### Task statement
List the numbers of all the figures that have a caption in the Blepharis text below.
[Opening Source document section]
Plants that Move as they Get Wet

פורסם: December 1st, 2007 | עודכן: 17/01/15

[Blepharis] – seed shooting

[Blepharis] is worth being regarded as one of the most important in the entire group discussed here. Much information is known about it, deriving from the research of Prof. Y. Gutterman (2002) and his colleagues. The reader is referred to these valuable original studies (presented also in the [Blepharis attenuata] page in this website). For my own recommendations on uses of the plant consider Figs. 3.3.1-3.3.4.

Fig. 3.3.1: Blepharis attenuata – a plant of semi-steppe bathas and of extremely hot desert areas. Following blooming, the ripe fruits remain at the axiles of the spiny bracts until the first strong rains.

Fig. 3.3.2: Blepharis fruits with four calyx lobes covering them, and opened after wetting. a. A fruit, b. Base of the style.

Fig. 3.3.3: An opened fruit of Blepharis containing two seeds. a. Location of the style base. b. Dry seed covered with a adpressed ciliae. c. Pedicel which remains stiff and assists seed dispersal.

Fig. 3.3.4: The name Blepharis becomes clear after the dry seed is wetted and the ciliae are opened (Blepharon = Gr. eye-lead, eyelash). The movement is fast and the seed moves like a slow white spider. Parts of the ciliae become a mucilage which glues the seed to the ground.
[Closing Source document section]
[Opening Data section]
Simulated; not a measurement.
{"formula": "TbB2", "space_group": "P6/mmm", "property": "relaxed structure and ground state", "method": {"name": "rev-vdW-DF2", "program": "VASP 6.6.1", "in_general": "The crystal is relaxed with density functional theory in VASP, a plane-wave PAW code, using rev-vdW-DF2, a nonlocal van der Waals functional, with spin. DFT starts from a learned potential's guess (PET-MAD or PET-OMat) where that lies near the starting structure, and from the starting structure too where the guess goes far. A few collinear magnetic orders are tried wherever a moment survives, and the relaxation keeps the starting symmetry unless such an order lowers it. All this is at 0 K, for perfectly ordered crystals, without zero-point energy, spin–orbit coupling or a Hubbard U. VASP gives the energies, forces and stresses, and our own optimiser moves the atoms and the cell, with the stress corrected for the finite cutoff.", "caveats": ["Holding 4f in the core can leave false steps in formation energy against La and Lu, which keep it in the valence. We haven't measured them in rev-vdW-DF2. A frozen 4f shell overstates the lanthanides' contraction. In our r²SCAN tests against measured cells, insulators' volumes were typically 2% too large with Pr or Nd and 1 to 2% too small with Dy to Tm, against 0.5% too large with Y, La or Lu.", "Our PAW files hold the 4f electrons of Tb in the core, as those of a trivalent ion, so its 4f moments and levels are left out unless a method treats that shell by name."]}, "notes": ["Tb is calculated as trivalent, with its 4f electrons held in the core, so their moment and levels are left out.", "Holding 4f in the core can leave false steps in formation energy against La and Lu, which keep it in the valence. We haven't measured them in rev-vdW-DF2. A frozen 4f shell overstates the lanthanides' contraction. In our r²SCAN tests against measured cells, insulators' volumes were typically 2% too large with Pr or Nd and 1 to 2% too small with Dy to Tm, against 0.5% too large with Y, La or Lu."], "structure": {"cell": {"a": 3.29, "c": 3.892}, "sites": [["Tb", "1a", 0, 0, 0], ["B", "2d", "1/3", "2/3", 0.5]], "relaxed_in": "rev-vdW-DF2", "starting_structure": "a measured one from the Crystallography Open Database", "before_relaxation": {"space_group": "P6/mmm", "cell": {"a": 3.296, "c": 3.889}, "sites": [["Tb", "1a", 0, 0, 0], ["B", "2d", "1/3", "2/3", 0.5]]}}, "values": {"volume_Å3_per_atom": 12.16, "density_g_per_cm3": 8.22, "formation_energy_eV_per_atom": -0.593, "band_gap_eV": 0.0, "magnetic_order_without_4f_moments": "none"}, "measured": ["Measured at an unlisted temperature: a = 3.296 Å and c = 3.889 Å (High Temperatures-High Pressures 22, 453, 1990; COD 1510844). The relaxed volume is 0.3% smaller."], "notes_on_the_results": {"notes": ["Relaxed TbB₂: space group P6/mmm, 3 atoms in the primitive cell, 12.16 Å³ per atom, 8.22 g/cm³", "Neighbours: Tb has 12 B at 2.72 Å and 6 Tb at 3.29 Å. B has 3 B at 1.90 Å and 6 Tb at 2.72 Å.", "Formation energy: −0.593 eV per atom, from hcp Tb (space group P6_3/mmc) and α-rhombohedral B (space group R-3m).", "Magnetism: no moments. No lower state came from starting with parallel spins. Tb's 4f moment is left out, since its 4f electrons are held in the core.", "Band gap (rev-vdW-DF2): none, so it is a metal. The density of states at the Fermi level, averaged over about 0.1 eV, is 0.39 per eV per atom."]}, "run_times": {"this_calculation": ["VASP, rev-vdW-DF2 single point, 3 runs (3 atoms, light settings): from 15 s (800 k-points) to 16 s (800 k-points, spin-polarised) on 16 vCPUs (AMD EPYC), summing to 47 s.", "The learned potential PET-OMat, finite-difference Hessian to precondition DFT's relaxation, 2 runs (3 atoms): 10 to 11 s each on 4 vCPUs (AMD EPYC).", "VASP, rev-vdW-DF2 relaxation, 2 runs (3 atoms, 3 steps): 41 s (648 k-points) and 52 s (3,584 k-points) on 16 vCPUs (AMD EPYC).", "VASP, rev-vdW-DF2 single point with band energies (3 atoms, 1,440 k-points, bands at 248 k-points): 22 s on 16 vCPUs (AMD EPYC).", "Together these used 45 vCPU-minutes."]}}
[Closing Data section]
### Solution to the problem
Fig. 3.3.1
Fig. 3.3.2
Fig. 3.3.3
Fig. 3.3.4